Tortilla Española

Yield: 4 servings

Chef José Andrés is known for many things: his Michelin stars, his humanitarian work, and his innovative Spanish cuisine. But when it comes to breakfast, Andrés likes to keep it simple and delicious. This Tortilla Española recipe is the one Andrés uses at his new restaurant Jaleo, and now you can make it at home, too.  

Ingredients

  • 2 cups plus 2 tablespoons Spanish extra virgin olive oil
  • 1 pound Russet potatoes, peeled and diced into half-inch cubes
  • 6large eggs
  • sea salt

How to Make It

Step 1

Start by frying the potatoes: heat 2 cups of the olive oil in a medium pot over medium-low heat until it reaches 250ºF on a candy thermometer.
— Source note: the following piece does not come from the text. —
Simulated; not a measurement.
{"formula": "C15H13BrO3S", "space_group": "P2_1", "property": "band gap", "method": {"name": "HSE06, without phonons or spin–orbit coupling, but for the values that name the coupling", "program": "dft", "known_error": ""}, "notes": ["HSE06's band edges were sought on its k-mesh, at points where the ground state's bands lie at or near their edges, and where its own levels pointed to a narrower gap. So a place that symmetry doesn't fix is usually taken from those bands, and is only rough.", "Coordinates of k are in the reciprocal axes of the conventional cell."], "structure": {"cell": {"a": 5.118, "b": 8.983, "c": 14.758, "beta": 94.41}, "sites": [["C", "2a", 0.0142, 0, 0.3704], ["C", "2a", 0.0466, 0.5715, 0.3553], ["C", "2a", 0.0781, 0.6662, 0.1754], ["C", "2a", 0.0878, 0.7234, 0.0888], ["C", "2a", 0.1608, 0.4608, 0.7083], ["C", "2a", 0.2141, 0.1152, 0.362], ["C", "2a", 0.2565, 0.7141, 0.2459], ["C", "2a", 0.2855, 0.2115, 0.2947], ["C", "2a", 0.2769, 0.8293, 0.0703], ["C", "2a", 0.3685, 0.3709, 0.699], ["C", "2a", 0.4041, 0.7761, 0.5908], ["C", "2a", 0.4491, 0.8206, 0.2281], ["C", "2a", 0.4557, 0.8764, 0.1393], ["C", "2a", 0.4712, 0.9817, 0.9632], ["C", "2a", 0.5026, 0.3023, 0.3209], ["H", "2a", 0.0497, 0.1858, 0.966], ["H", "2a", 0.0694, 0.0844, 0.8117], ["H", "2a", 0.0443, 0.4671, 0.3173], ["H", "2a", 0.0809, 0.5478, 0.4274], ["H", "2a", 0.1405, 0.1293, 0.6577], ["H", "2a", 0.1168, 0.5037, 0.7737], ["H", "2a", 0.2436, 0.8306, 0.5517], ["H", "2a", 0.3335, 0.4334, 0.0229], ["H", "2a", 0.4003, 0.3323, 0.631], ["H", "2a", 0.3985, 0.4591, 0.8736], ["H", "2a", 0.4186, 0.8844, 0.7231], ["H", "2a", 0.4417, 1.0071, 0.8911], ["H", "2a", 0.4576, 0.084, 1.0029], ["O", "2a", -0.0028, 0.4374, 0.5553], ["O", "2a", 0.2579, 0.664, 0.3322], ["O", "2a", 0.2717, 0.8788, 0.9827], ["S", "2a", 0.4215, 0.1422, 0.4589], ["Br", "2a", 0.1119, 0.2394, 0.1779]], "relaxed_in": "r²SCAN+rVV10", "starting_structure": "a measured one from the Crystallography Open Database"}, "values": {"band_gap_eV": 2.52, "gap_type": "direct", "valence_top_at": "near k = (0.5, 0.27, −0.46)", "conduction_bottom_at": "near k = (0.5, 0.27, −0.46)", "least_direct_gap_eV": 2.52, "band_gap_with_spin_orbit_eV": 2.52}, "ground_state": {"method": "r²SCAN+rVV10", "program": "dft", "energy_above_hull_meV_per_atom": 263, "band_gap_eV": 1.85, "magnetic_order": "none"}, "notes_on_the_results": {"notes": ["Spin–orbit coupling doesn't change the gap in r²SCAN on this structure, and so is taken not to change HSE06's.", "The remaining notes are on the crystal's structure and ground state.", "Its volume ends 6% smaller than in the measured structure from which it began. The calculation leaves out thermal and zero-point expansion."]}, "run_times": {"this_property": ["HSE06 single point with band energies (66 atoms, 20 k-points, bands at 8 k-points): 2.3 min on 32 vCPUs (Intel Xeon).", "r²SCAN single point, 2 runs (66 atoms): 16 s (60 k-points) and 18 s (16 k-points) on 16 vCPUs.", "r²SCAN single point with band energies, 3 runs (66 atoms, 16 k-points): from 29 s (bands at 15 k-points) to 73 s (bands at 55 k-points) on 16 vCPUs (Intel Xeon), summing to 2.4 min.", "r²SCAN+SOC single point with band energies (66 atoms, 16 k-points, with a search for the band edges over many further k-points): 5.2 min on 16 vCPUs (Intel Xeon).", "Together these used 3.4 vCPU-hours.", "Of these, the runs added for a study of the band edges with spin–orbit coupling (methods run: r²SCAN, r²SCAN+SOC) used 2.2 vCPU-hours.", "A calculation may also rest on runs that weren't added for it."]}}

Slowly fry the potatoes until golden brown, about 20 minutes. Drain the potatoes on paper towels.

Step 2

Using an electric mixer or whisk, vigorously beat the eggs in a large bowl with 1 teaspoon of salt until they’re foamy. Add the cooked potatoes to the beaten eggs and let sit for one minute.

Step 3

Heat the remaining 2 tablespoons of olive oil in a 6-inch sauté pan over high heat. Once the pan begins to smoke slightly, remove from the heat and pour in the egg-potato mixture. Return the sauté pan to the stove top and reduce the heat to low. The tortilla should puff up like a soufflé. Once it begins to set and the edges turn golden brown, place a plate over the pan and flip the pan and plate together so the tortilla ends up on the plate, uncooked side down. Slide the tortilla back into the pan, uncooked side down.

Step 4

Make a small hole in the center of the tortilla to allow the egg in the center to cook. Once the tortilla sets, carefully flip the tortilla back over and allow the center hole to close up. Transfer the tortilla to a platter, season with salt and cut into wedges to serve.